## Problem requirements:
According to the text on Luftwaffe fuel use and RAF losses, what average percentage of the air fleet did the RAF lose to Luftwaffe fighters from February 1944 till April 1944?

Now let us look at another example. This example considers the average percentage of losses that were incurred by the RAF aircrafts while carrying out night raids in the last 3 months where the production exceeded the consumption of aviation fuel i.e. from February till April 1944 and the first three months where the consumption exceeded the production i.e. from May till July 1944 (see figure 1). It will also be worthwhile keeping in mind that the within these three months consumption had exceeded production, by a very big margin. The consumption in July 1944, was at least a 1000 tons more than February 1944 (the first month under consideration for this comparison). The average percentage of losses that were inflicted on the RAF aircrafts by Luftwaffe fighters from February 1944 till April 1944 is 1.2% of the air fleet while in the same year by consuming almost 58,000 tons of more aviation fuel the average from the months of May till July 1944 is 0.9%.[22] A similar trend was seen when we examined the casualty tables of the US 8th Army Air Force, too. This point can even be further stressed when one considers the fact that from the months of May till July the Luftwaffe not only had more aircrafts but it also had more operationally ready crew members.[23] Thus it seems to be very evident that the Germans had failed to positively correlate the increase in aircraft production and deployment to increase in the casualty on the allied side. But most importantly, in contrast to the previous example, which was considered under the circumstances of gradually reducing fuel availability this example shows that even when the Luftwaffe was consuming more fuel its performance did not improve, instead it deteriorated.

## Data below:
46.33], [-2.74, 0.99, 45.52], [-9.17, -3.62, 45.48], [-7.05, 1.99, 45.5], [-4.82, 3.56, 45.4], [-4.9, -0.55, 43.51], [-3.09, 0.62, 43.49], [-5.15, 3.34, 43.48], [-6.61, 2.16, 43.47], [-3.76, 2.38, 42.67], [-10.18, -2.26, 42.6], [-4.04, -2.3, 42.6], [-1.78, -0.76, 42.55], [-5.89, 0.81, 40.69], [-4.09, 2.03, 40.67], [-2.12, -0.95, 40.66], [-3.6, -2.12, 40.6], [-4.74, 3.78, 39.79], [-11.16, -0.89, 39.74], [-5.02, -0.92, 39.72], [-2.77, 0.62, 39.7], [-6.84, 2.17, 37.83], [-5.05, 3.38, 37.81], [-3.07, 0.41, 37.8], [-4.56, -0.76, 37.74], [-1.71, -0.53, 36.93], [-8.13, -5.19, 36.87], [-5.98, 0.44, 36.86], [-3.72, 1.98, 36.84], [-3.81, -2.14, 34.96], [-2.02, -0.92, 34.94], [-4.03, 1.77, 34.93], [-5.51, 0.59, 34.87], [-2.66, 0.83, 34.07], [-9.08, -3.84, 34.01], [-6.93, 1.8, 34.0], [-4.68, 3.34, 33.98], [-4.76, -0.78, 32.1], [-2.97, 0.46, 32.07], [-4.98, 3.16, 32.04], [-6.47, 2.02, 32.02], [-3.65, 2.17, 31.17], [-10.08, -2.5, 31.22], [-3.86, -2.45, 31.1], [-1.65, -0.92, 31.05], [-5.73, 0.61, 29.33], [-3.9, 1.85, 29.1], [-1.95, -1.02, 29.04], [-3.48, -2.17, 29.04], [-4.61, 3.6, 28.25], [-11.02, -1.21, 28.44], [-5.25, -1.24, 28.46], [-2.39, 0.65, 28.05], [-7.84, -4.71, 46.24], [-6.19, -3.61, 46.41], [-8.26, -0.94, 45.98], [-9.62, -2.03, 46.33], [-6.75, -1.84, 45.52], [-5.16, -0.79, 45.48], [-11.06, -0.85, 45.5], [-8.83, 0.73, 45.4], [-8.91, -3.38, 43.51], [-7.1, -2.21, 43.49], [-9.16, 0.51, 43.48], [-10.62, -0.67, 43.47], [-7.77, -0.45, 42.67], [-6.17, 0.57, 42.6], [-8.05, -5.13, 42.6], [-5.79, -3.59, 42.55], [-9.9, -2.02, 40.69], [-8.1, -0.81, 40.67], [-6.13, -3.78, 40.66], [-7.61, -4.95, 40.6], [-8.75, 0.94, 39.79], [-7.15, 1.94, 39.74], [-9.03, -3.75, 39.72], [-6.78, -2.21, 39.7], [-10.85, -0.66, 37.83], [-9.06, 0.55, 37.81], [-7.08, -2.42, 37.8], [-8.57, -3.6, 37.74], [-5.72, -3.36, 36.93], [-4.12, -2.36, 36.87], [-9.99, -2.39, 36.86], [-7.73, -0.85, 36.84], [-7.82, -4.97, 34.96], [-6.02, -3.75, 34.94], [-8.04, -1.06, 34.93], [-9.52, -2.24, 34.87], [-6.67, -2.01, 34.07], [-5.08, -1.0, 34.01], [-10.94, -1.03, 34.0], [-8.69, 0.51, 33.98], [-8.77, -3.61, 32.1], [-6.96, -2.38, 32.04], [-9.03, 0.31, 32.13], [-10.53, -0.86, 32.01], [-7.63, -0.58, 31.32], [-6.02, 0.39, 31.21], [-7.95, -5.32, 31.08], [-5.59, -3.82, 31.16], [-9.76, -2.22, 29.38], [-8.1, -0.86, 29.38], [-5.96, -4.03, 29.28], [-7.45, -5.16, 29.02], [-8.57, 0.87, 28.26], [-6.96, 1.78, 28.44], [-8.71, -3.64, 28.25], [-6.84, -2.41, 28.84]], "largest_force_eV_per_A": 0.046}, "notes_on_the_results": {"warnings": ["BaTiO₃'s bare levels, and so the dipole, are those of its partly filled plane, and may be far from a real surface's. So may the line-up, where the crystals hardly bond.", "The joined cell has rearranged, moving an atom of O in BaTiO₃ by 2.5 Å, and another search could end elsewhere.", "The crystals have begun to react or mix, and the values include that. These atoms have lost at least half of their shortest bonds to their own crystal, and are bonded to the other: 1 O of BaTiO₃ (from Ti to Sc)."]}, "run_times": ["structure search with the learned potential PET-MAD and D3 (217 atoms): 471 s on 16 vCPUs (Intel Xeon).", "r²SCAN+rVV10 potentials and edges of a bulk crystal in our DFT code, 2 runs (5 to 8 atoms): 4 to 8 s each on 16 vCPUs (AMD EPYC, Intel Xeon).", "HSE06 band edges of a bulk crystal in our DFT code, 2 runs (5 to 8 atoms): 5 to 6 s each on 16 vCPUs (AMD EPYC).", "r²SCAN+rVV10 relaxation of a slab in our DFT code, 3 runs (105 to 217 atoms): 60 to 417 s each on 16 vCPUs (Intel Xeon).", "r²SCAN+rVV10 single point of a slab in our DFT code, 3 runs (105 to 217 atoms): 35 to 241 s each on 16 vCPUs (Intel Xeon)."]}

## The completed task:
1.2%